• Goal of the exercise
Report each line below that carries the word "doubtful".

• Entries provided
>>

GaN(0001) (initially 0.75 ML OH + 0.25 ML H2O filling the Ga top sites) with 8.6 Cl atoms per nm² in place of OH, surface area of 1.05 nm² per cell | r²SCAN+rVV10 (remark: a rebuilt layer, which a real surface needn't reach; the polar slab has an unscreened field; the starting surface has a lower form) | Q_Bader (mean, before modification) of surface Ga that ends up bonded to 1 added Cl 1.74 e | post-modification mean Bader charge of surface Ga bound to 1 added Cl 1.67 e | pre-modification average Ga–N back-bond distance (bonds that remain unbroken) at surface Ga sites that bind 1 added Cl 1.941 angstrom | mean d(Ga–N) of intact back bonds, post-modification, surface Ga with 1 added Cl 1.941 angstrom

DFT results

alpha-lithium hexahydroaluminate (at 300 K) was studied in r²SCAN, where its cutoff frequency for 50% of the phonon heat transport in 100 nm grains equals 121 cm-1 and its cutoff frequency for 90% of the phonon heat transport in 100 nm grains equals 192 cm-1. Within r2SCAN+U and HSE06, TmCrTeO6 in P-31c is found to have an ε∞ of 3.82, an ε_ion of 7.83, an index of refraction (n) of 1.95, a birefringence of 0.161, a reflectance in the transparent region below the gap of 0.104 and an electronic polarisability of 12.4 Å³ per formula unit. Within r2SCAN+rVV10 and r2SCAN, Ba2LaAlS5 in Cmc21 is found to have a dimensionless Fröhlich coupling strength for electrons of 1.89, a polaronic binding energy of a conduction electron of 63 meV, a polaron mass for electrons of 0.80 mₑ, a Fröhlich α (holes) of 2.88, a hole polaron binding energy of 99 meV and an effective longitudinal optical phonon frequency of 33 meV. Within r2SCAN + spin-orbit coupling, p-type conduction in RhPS4 in P-1 (remark: The undoped crystal's own electrons and holes change the coefficient by 10 μV/K or more up to 10¹⁸ per cm³ at 900 K, and the second set's often at heavier doping and lower temperature too. Those values hang on the gap, and on giving electrons and holes the same relaxation time. r2SCAN usually makes a gap too narrow. HSE06 gives these bands a gap of 2.11 eV) is found to have a thermoelectric power at 600 K and a carrier density of 1e+18 cm⁻³ of 757 uV/K, a thermoelectric power at 600 K and a carrier density of 1e+19 cm⁻³ of 559 uV/K, a thermoelectric power at 600 K and a carrier density of 1e+20 cm⁻³ of 361 uV/K and a thermoelectric power at 600 K and a carrier density of 1e+21 cm⁻³ of 167 uV/K. Within HSE06 + spin-orbit coupling, p-type conduction in CaZn2P2 in P-3m1 is found to have a maximum power factor per unit relaxation time (PF/τ) for Seebeck magnitudes ≥ 100 μV/K at 300 K of 7.4 ×10¹⁰ W/(m K² s). Within r²SCAN, Sn2(PO4)Cl in Ama2 is found to have a refractive index na (E ∥ a) of 1.989, a nb of 2.090 and an index of refraction for c-polarized light of 1.992. Electrons in K2PtH4 in P42/mnm was studied in HSE06 + spin-orbit coupling, where its thermoelectric power at 600 K and a carrier density of 1e+18 cm⁻³ equals -713 uV/K, its thermoelectric power at 600 K and a carrier density of 1e+19 cm⁻³ equals -515 uV/K, its thermoelectric power at 600 K and a carrier density of 1e+20 cm⁻³ equals -318 uV/K and its thermoelectric power at 600 K and a carrier density of 1e+21 cm⁻³ equals -134 uV/K. Within r2SCAN+U and HSE06, CaNiPd3O8 in R-3m is found to have a static dielectric constant κ of 9. Ca4Ti4GeSi3O20 in P1 was studied in r²SCAN, where its frequency of the strongest IR mode equals 85 cm-1, its integrated IR intensity (strongest peak) equals 3841 km/mol, its total integrated IR intensity equals 45234 km/mol and its max. polar LO freq. equals 1011 cm-1. N-type conduction in thorium tritelluride (ThTe3) in P21/m was studied in HSE06 + spin-orbit coupling, where its thermoelectric power at 300 K and a carrier density of 1e+18 cm⁻³ equals -523 uV/K, its thermoelectric power at 300 K and a carrier density of 1e+19 cm⁻³ equals -327 uV/K, its thermoelectric power at 300 K and a carrier density of 1e+20 cm⁻³ equals -150 uV/K and its thermoelectric power at 300 K and a carrier density of 1e+21 cm⁻³ equals -45 uV/K. paraelectric hexagonal YMO was studied in r2SCAN+U and HSE06, where its max. polar LO freq. equals 780 cm-1. Within r2SCAN + spin-orbit coupling, p-type conduction in Naples yellow (Pb2Sb2O7) in Ima2 is found to have a thermoelectric power at 900 K and a carrier density of 1e+18 cm⁻³ of 811 uV/K, a thermoelectric power at 900 K and a carrier density of 1e+19 cm⁻³ of 612 uV/K, a thermoelectric power at 900 K and a carrier density of 1e+20 cm⁻³ of 414 uV/K and a thermoelectric power at 900 K and a carrier density of 1e+21 cm⁻³ of 216 uV/K. GaMoO4 in I41md (at 600 K) was studied in r2SCAN+U, where its lattice contribution to the thermal conductivity parallel to a equals 5.9 W/m·K, its b-axis lattice thermal conductivity equals 5.9 W/m·K and its κL,c equals 5.9 W/m·K. ordered TlTe0.5S1.5 in Pnma was studied in r2SCAN+rVV10, where its 1D u_rms(Tl) at 0 K equals 0.046 angstrom, its 1D u_rms(Te) at 0 K equals 0.042 angstrom and its 1D u_rms(S) at 0 K equals 0.062 angstrom. Within r²SCAN, BaMnN3 in Cmcm is found to have an average volume per atom of 15 Å³/atom. Within r²SCAN, germanium oxide (GeO2) in Pna21 is found to have an upper-bound estimate of the polarization reversal barrier Eb of 58.1 meV per atom, an upper bound to the double-well depth of the polar distortion of 58.1 meV per atom and an energy of the nonpolar reference structure relative to the polar phase of 58.1 meV per atom. Within r2SCAN+U, InMoO4 in P21/c (at 300 K) is found to have a median MFP of heat-carrying phonons of 32 nm, a median group speed of heat-conducting phonon modes of 2.8 km s⁻¹ and a median lifetime of heat-carrying phonons of 9.3 ps. scandium aluminate (ScAlO3) in R-3 (at 300 K) was studied in r²SCAN, where its cubic force at classical thermal amplitudes (% of harmonic) equals 12, its 4ph percentage of the scattering rate of heat-carrying modes equals 3 and its 100 × κC/(κP + κC) equals 4. Within r2SCAN + spin-orbit coupling, n-type conduction in YbClF in P4/nmm (remark: The undoped crystal's own electrons and holes change the coefficient by 10 μV/K or more up to 10¹⁹ per cm³ at 600 K and up to 10²⁰ at 900 K, and the second set's often at heavier doping and lower temperature too. Those values hang on the gap, and on giving electrons and holes the same relaxation time. r2SCAN usually makes a gap too narrow. HSE06 gives these bands a gap of 2.61 eV) is found to have a thermoelectric power at 900 K and a carrier density of 1e+18 cm⁻³ of -226 uV/K, a thermoelectric power at 900 K and a carrier density of 1e+19 cm⁻³ of -223 uV/K, a thermoelectric power at 900 K and a carrier density of 1e+20 cm⁻³ of -189 uV/K and a thermoelectric power at 900 K and a carrier density of 1e+21 cm⁻³ of -76 uV/K. CoRu7 in P-6m2 was studied in r²SCAN, where its 1D u_rms(Co) at 0 K equals 0.038 angstrom and its 1D u_rms(Ru) at 0 K equals 0.030 angstrom. Within r²SCAN, Ga2Se2S in Cc is found to have a calculated minimum vertical gap between the valence and conduction bands of 2.04 eV. Within r²SCAN, Al2CS in I-42d (remark: signs depend on the cell's orientation) is found to have an ionic Pockels tensor component r63^ion of -0.20 pm/V and an ionic Pockels tensor component r41^ion of -0.27 pm/V. PbTi3O7 in P21/m was studied in r²SCAN, where its 1D u_rms(Pb) at 0 K equals 0.036 angstrom, its 1D u_rms(Ti) at 0 K equals 0.040 angstrom and its 1D u_rms(O) at 0 K equals 0.057 angstrom. Ag2MnSnS4 in I-42m (at 300 K) was studied in r²SCAN, where its lattice thermal conductivity along the a axis within a single 100 nm grain equals 0.95 W/m·K, its lattice thermal conductivity along the b axis within a single 100 nm grain equals 0.95 W/m·K and its lattice thermal conductivity along the c axis within a single 100 nm grain equals 0.51 W/m·K. P-type conduction in PbFCl-type neodymium oxychloride was studied in HSE06, where its highest power factor normalised by the relaxation time at 300 K equals 38 ×10¹⁰ W/(m K² s), its highest power factor normalised by the relaxation time at 600 K equals 62 ×10¹⁰ W/(m K² s) and its highest power factor normalised by the relaxation time at 900 K equals 73 ×10¹⁰ W/(m K² s). Pb2CdI6 in P-31m was studied in r2SCAN+rVV10, where its mean vibrational wavenumber of the Pb sublattice equals 60 cm-1, its mean vibrational wavenumber of the Cd sublattice equals 74 cm-1 and its mean vibrational wavenumber of the I sublattice equals 72 cm-1. alpha-tantalum oxyphosphate (at 300 K) was studied in r²SCAN, where its lattice thermal conductivity along the a axis within a single 100 nm grain equals 8.0 W/m·K, its lattice thermal conductivity along the b axis within a single 100 nm grain equals 8.0 W/m·K and its lattice thermal conductivity along the c axis within a single 100 nm grain equals 6.5 W/m·K. Within HSE06, LaScMoO6 in P312 is found to have an ε∞ of 4.38, an index of refraction (n) of 2.09, a birefringence of 0.135, a reflectance in the transparent region below the gap of 0.125 and an electronic polarisability of 15.7 Å³ per formula unit. Within r²SCAN, Zr9Ni2P4 in P4/mbm is found to have a mean vibrational wavenumber of the Zr sublattice of 160 cm-1, a mean vibrational wavenumber of the Ni sublattice of 174 cm-1 and a mean vibrational wavenumber of the P sublattice of 291 cm-1. Na5ReO6 in C2/m was studied in r²SCAN, where its Re–O nearest-neighbor distance equals 1.88 angstrom and its Na–O nearest-neighbor distance equals 2.28 angstrom. Within r2SCAN+rVV10, Rb2ZnGeSe4 in I-42m (at 300 K) is found to have a phonon thermal conductivity of 1.9 W/m·K, a lattice thermal conductivity without isotope scattering of 1.9 W/m·K, a lattice thermal conductivity at a grain size of 100 nm of 1.5 W/m·K, a phononic thermal diffusivity of 1.3 mm²/s, a ρc_v of 1.44 MJ/(m³ K) and an anharmonic phonon line width in % of frequency (heat-capacity-weighted average) of 2.2. Sr4AlRuO8 in Cmmm (at 600 K) was studied in r²SCAN, where its cubic force at classical thermal amplitudes (% of harmonic) equals 19, its 4ph percentage of the scattering rate of heat-carrying modes equals 13 and its 100 × κC/(κP + κC) equals 16.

DFT results

| crystal | symmetry | case | theory | remark | average volume per atom [Å3/atom] | expt. |
|---|---|---|---|---|---|---|
| monoclinic C6H6F8O6 | C2/c | at 2 GPa | PET-OMat-S+D3(BJ) (machine-learned potential) | doubtful: it relaxed to a cell whose proportions differ from the given one's by over 8% | 9.5 | C6H6F8O6 (C2/c) at ambient pressure: volume 11.06 Å³/atom (293 K, diffraction) |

a shorted capacitor of wurtzite Al0.67Sc0.33N (0001) between SrO-ended SrIrO3(001) electrodes, 8 cation planes thick, ordered alloy with zigzag chains of the rarer cation, cubic perovskite SrIrO3 strained to fit the film, single domain, polarity named as it started, at the interface that the polarization points away from | r2SCAN+rVV10 (remark: not checked against measurements; the electrode is strained by up to 5.1%; the film didn't stay uniform, so its phase and any polarization are only the starting ones; an electrode reconstructed; an interface reacted; the film reconstructed here) | Sc(film)–Sr(electrode) contacts per unit interface area: 10.9 per nm² | closest Sc(film)···Sr(electrode) contact: 3.46 Å | mean contact distance d(Sc_film–Sr_electrode): 3.74 Å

Computed values

Calculations on GeTeO₄ (space group Cmmm, no. 65) with rSCAN yield a conduction-band effective mass of 0.82 m₀.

DFT results

According to DFT-LDA, BeBrCl in Ima2 (remark: doubtful: it includes the strain energy of another functional's geometry) has a formation energy referenced to the Ibam phases of BeCl2 and BeBr2 of 1.954 meV/atom.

{"formula": "an isolated pair of neutral B and Ca atoms", "case": "lowest electronic state found, head-on collision, by centre-of-mass energy", "xc": "scalar-relativistic r2SCAN", "remark": "not checked against measurements", "internuclear separation at closest approach for E = 1000 eV [Å]": 0.302, "internuclear separation at closest approach for E = 3000 eV [Å]": 0.1757}
{"formula": "an isolated pair of neutral Ar and V atoms", "case": "lowest electronic state found, head-on collision, by centre-of-mass energy", "xc": "scalar-relativistic r2SCAN", "remark": "not checked against measurements", "internuclear separation at closest approach for E = 1000 eV [Å]": 0.4759, "internuclear separation at closest approach for E = 3000 eV [Å]": 0.314}
{"formula": "isolated neutral Al–Ru atom pair", "case": "b = 0 trajectory on the lowest electronic state found, as a function of relative translational energy", "xc": "scalar-relativistic PBE0", "remark": "not checked against measurements", "internuclear separation at closest approach for E = 1 eV [Å]": 1.714, "internuclear separation at closest approach for E = 3 eV [Å]": 1.627, "internuclear separation at closest approach for E = 10 eV [Å]": 1.457, "internuclear separation at closest approach for E = 30 eV [Å]": 1.244, "internuclear separation at closest approach for E = 100 eV [Å]": 0.988, "internuclear separation at closest approach for E = 300 eV [Å]": 0.748}
{"formula": "an isolated pair of neutral B and Te atoms", "case": "lowest electronic state found, head-on collision, by centre-of-mass energy", "xc": "scalar-relativistic PBE0", "remark": "not checked against measurements", "internuclear separation at closest approach for E = 1000 eV [Å]": 0.4065, "internuclear separation at closest approach for E = 3000 eV [Å]": 0.2561}
{"formula": "isolated neutral B–Re atom pair", "case": "b = 0 trajectory on the lowest electronic state found, as a function of relative translational energy", "xc": "scalar-relativistic CCSD(T)", "remark": "not checked against measurements; lacks spin-orbit coupling, which matters here", "internuclear separation at closest approach for E = 1 eV [Å]": 1.438, "internuclear separation at closest approach for E = 3 eV [Å]": 1.373, "internuclear separation at closest approach for E = 10 eV [Å]": 1.236, "internuclear separation at closest approach for E = 30 eV [Å]": 1.056, "internuclear separation at closest approach for E = 100 eV [Å]": 0.822, "internuclear separation at closest approach for E = 300 eV [Å]": 0.616}
{"formula": "isolated neutral Cr–Xe atom pair", "case": "b = 0 trajectory on the lowest electronic state found, as a function of relative translational energy", "xc": "scalar-relativistic PBE0", "remark": "not checked against measurements", "internuclear separation at closest approach for E = 1 eV [Å]": 2.393, "internuclear separation at closest approach for E = 3 eV [Å]": 2.098, "internuclear separation at closest approach for E = 10 eV [Å]": 1.764, "internuclear separation at closest approach for E = 30 eV [Å]": 1.458, "internuclear separation at closest approach for E = 100 eV [Å]": 1.141, "internuclear separation at closest approach for E = 300 eV [Å]": 0.874}
{"formula": "isolated neutral He–Li atom pair", "case": "b = 0 trajectory on the lowest electronic state found, as a function of relative translational energy", "xc": "scalar-relativistic MP2", "remark": "not checked against measurements", "internuclear separation at closest approach for E = 1 eV [Å]": 1.293, "internuclear separation at closest approach for E = 3 eV [Å]": 1.026, "internuclear separation at closest approach for E = 10 eV [Å]": 0.770, "internuclear separation at closest approach for E = 30 eV [Å]": 0.542, "internuclear separation at closest approach for E = 100 eV [Å]": 0.304, "internuclear separation at closest approach for E = 300 eV [Å]": 0.1512}
{"formula": "isolated neutral B–Ti atom pair", "case": "b = 0 trajectory on the lowest electronic state found, as a function of relative translational energy", "xc": "scalar-relativistic CCSD(T)", "remark": "not checked against measurements", "internuclear separation at closest approach for E = 3000 eV [Å]": 0.1825}
{"formula": "isolated neutral Cs–Ir atom pair", "case": "b = 0 trajectory on the lowest electronic state found, as a function of relative translational energy", "xc": "scalar-relativistic MP2", "remark": "not checked against measurements", "internuclear separation at closest approach for E = 300 eV [Å]": 1.026}
{"formula": "isolated neutral In–Bi atom pair", "case": "b = 0 trajectory on the lowest electronic state found, as a function of relative translational energy", "xc": "scalar-relativistic Hartree-Fock", "remark": "not checked against measurements", "internuclear separation at closest approach for E = 300 eV [Å]": 1.045, "internuclear separation at closest approach for E = 1000 eV [Å]": 0.780, "internuclear separation at closest approach for E = 3000 eV [Å]": 0.572}
{"formula": "isolated neutral Ne–Ca atom pair", "case": "b = 0 trajectory on the lowest electronic state found, as a function of relative translational energy", "xc": "scalar-relativistic MP2", "remark": "not checked against measurements", "internuclear separation at closest approach for E = 1000 eV [Å]": 0.3905, "internuclear separation at closest approach for E = 3000 eV [Å]": 0.2376}
{"formula": "isolated neutral Ge–Os atom pair", "case": "b = 0 trajectory on the lowest electronic state found, as a function of relative translational energy", "xc": "scalar-relativistic MP2", "remark": "not checked against measurements; lacks spin-orbit coupling, which matters here; less sure, as one determinant describes the pair poorly", "internuclear separation at closest approach for E = 30 eV [Å]": 1.373}
{"formula": "isolated neutral Se–Kr atom pair", "case": "b = 0 trajectory on the lowest electronic state found, as a function of relative translational energy", "xc": "scalar-relativistic r2SCAN", "remark": "not checked against measurements", "internuclear separation at closest approach for E = 1000 eV [Å]": 0.616, "internuclear separation at closest approach for E = 3000 eV [Å]": 0.431}
{"formula": "isolated neutral S–In atom pair", "case": "b = 0 trajectory on the lowest electronic state found, as a function of relative translational energy", "xc": "scalar-relativistic LDA", "remark": "not checked against measurements", "internuclear separation at closest approach for E = 1 eV [Å]": 1.710, "internuclear separation at closest approach for E = 3 eV [Å]": 1.650, "internuclear separation at closest approach for E = 10 eV [Å]": 1.510, "internuclear separation at closest approach for E = 30 eV [Å]": 1.304, "internuclear separation at closest approach for E = 100 eV [Å]": 1.031, "internuclear separation at closest approach for E = 300 eV [Å]": 0.800}
{"formula": "an isolated pair of neutral H and Mn atoms", "case": "lowest electronic state found, head-on collision, by centre-of-mass energy", "xc": "scalar-relativistic ωB97M-V", "remark": "not checked against measurements", "internuclear separation at closest approach for E = 1000 eV [Å]": 0.1502, "internuclear separation at closest approach for E = 3000 eV [Å]": 0.0733}
{"formula": "isolated neutral He–Sr atom pair", "case": "b = 0 trajectory on the lowest electronic state found, as a function of relative translational energy", "xc": "scalar-relativistic ωB97M-V", "remark": "not checked against measurements", "internuclear separation at closest approach for E = 1 eV [Å]": 1.998, "internuclear separation at closest approach for E = 3 eV [Å]": 1.620, "internuclear separation at closest approach for E = 10 eV [Å]": 1.269, "internuclear separation at closest approach for E = 30 eV [Å]": 0.950, "internuclear separation at closest approach for E = 100 eV [Å]": 0.647, "internuclear separation at closest approach for E = 300 eV [Å]": 0.4362}
{"formula": "isolated neutral Rb–Ru atom pair", "case": "b = 0 trajectory on the lowest electronic state found, as a function of relative translational energy", "xc": "scalar-relativistic ωB97M-V", "remark": "not checked against measurements", "internuclear separation at closest approach for E = 1 eV [Å]": 2.003, "internuclear separation at closest approach for E = 3 eV [Å]": 1.847, "internuclear separation at closest approach for E = 10 eV [Å]": 1.635, "internuclear separation at closest approach for E = 30 eV [Å]": 1.410, "internuclear separation at closest approach for E = 100 eV [Å]": 1.140, "internuclear separation at closest approach for E = 300 eV [Å]": 0.905}
{"formula": "isolated neutral Li–F atom pair", "case": "b = 0 trajectory on the lowest electronic state found, as a function of relative translational energy", "xc": "scalar-relativistic ωB97M-V", "remark": "not checked against measurements", "internuclear separation at closest approach for E = 1000 eV [Å]": 0.1642, "internuclear separation at closest approach for E = 3000 eV [Å]": 0.0810}
{"formula": "isolated neutral Ar–Ti atom pair", "case": "b = 0 trajectory on the lowest electronic state found, as a function of relative translational energy", "xc": "scalar-relativistic ωB97M-V", "remark": "not checked against measurements", "internuclear separation at closest approach for E = 1000 eV [Å]": 0.474, "internuclear separation at closest approach for E = 3000 eV [Å]": 0.3104}
{"formula": "isolated neutral Ca–Tc atom pair", "case": "b = 0 trajectory on the lowest electronic state found, as a function of relative translational energy", "xc": "scalar-relativistic ωB97M-V", "remark": "not checked against measurements", "internuclear separation at closest approach for E = 1 eV [Å]": 1.922, "internuclear separation at closest approach for E = 3 eV [Å]": 1.740, "internuclear separation at closest approach for E = 10 eV [Å]": 1.510, "internuclear separation at closest approach for E = 30 eV [Å]": 1.292, "internuclear separation at closest approach for E = 100 eV [Å]": 1.028, "internuclear separation at closest approach for E = 300 eV [Å]": 0.805}
{"formula": "an isolated pair of neutral H and Ar atoms", "case": "lowest electronic state found, head-on collision, by centre-of-mass energy", "xc": "scalar-relativistic PBE0", "remark": "not checked against measurements", "internuclear separation at closest approach for E = 1000 eV [Å]": 0.1261, "internuclear separation at closest approach for E = 3000 eV [Å]": 0.0591}
{"formula": "isolated neutral Ni–Zr atom pair", "case": "b = 0 trajectory on the lowest electronic state found, as a function of relative translational energy", "xc": "scalar-relativistic r2SCAN", "remark": "not checked against measurements", "internuclear separation at closest approach for E = 300 eV [Å]": 0.799, "internuclear separation at closest approach for E = 1000 eV [Å]": 0.599, "internuclear separation at closest approach for E = 3000 eV [Å]": 0.4185}
{"formula": "isolated neutral Cl–Sc atom pair", "case": "b = 0 trajectory on the lowest electronic state found, as a function of relative translational energy", "xc": "scalar-relativistic r2SCAN", "remark": "not checked against measurements", "internuclear separation at closest approach for E = 1000 eV [Å]": 0.4622, "internuclear separation at closest approach for E = 3000 eV [Å]": 0.3011}
{"formula": "isolated neutral F–Mo atom pair", "case": "b = 0 trajectory on the lowest electronic state found, as a function of relative translational energy", "xc": "scalar-relativistic r2SCAN", "remark": "not checked against measurements", "internuclear separation at closest approach for E = 1000 eV [Å]": 0.4551, "internuclear separation at closest approach for E = 3000 eV [Å]": 0.2976}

<<

• Answer below
| monoclinic C6H6F8O6 | C2/c | at 2 GPa | PET-OMat-S+D3(BJ) (machine-learned potential) | doubtful: it relaxed to a cell whose proportions differ from the given one's by over 8% | 9.5 | C6H6F8O6 (C2/c) at ambient pressure: volume 11.06 Å³/atom (293 K, diffraction) |
According to DFT-LDA, BeBrCl in Ima2 (remark: doubtful: it includes the strain energy of another functional's geometry) has a formation energy referenced to the Ibam phases of BeCl2 and BeBr2 of 1.954 meV/atom.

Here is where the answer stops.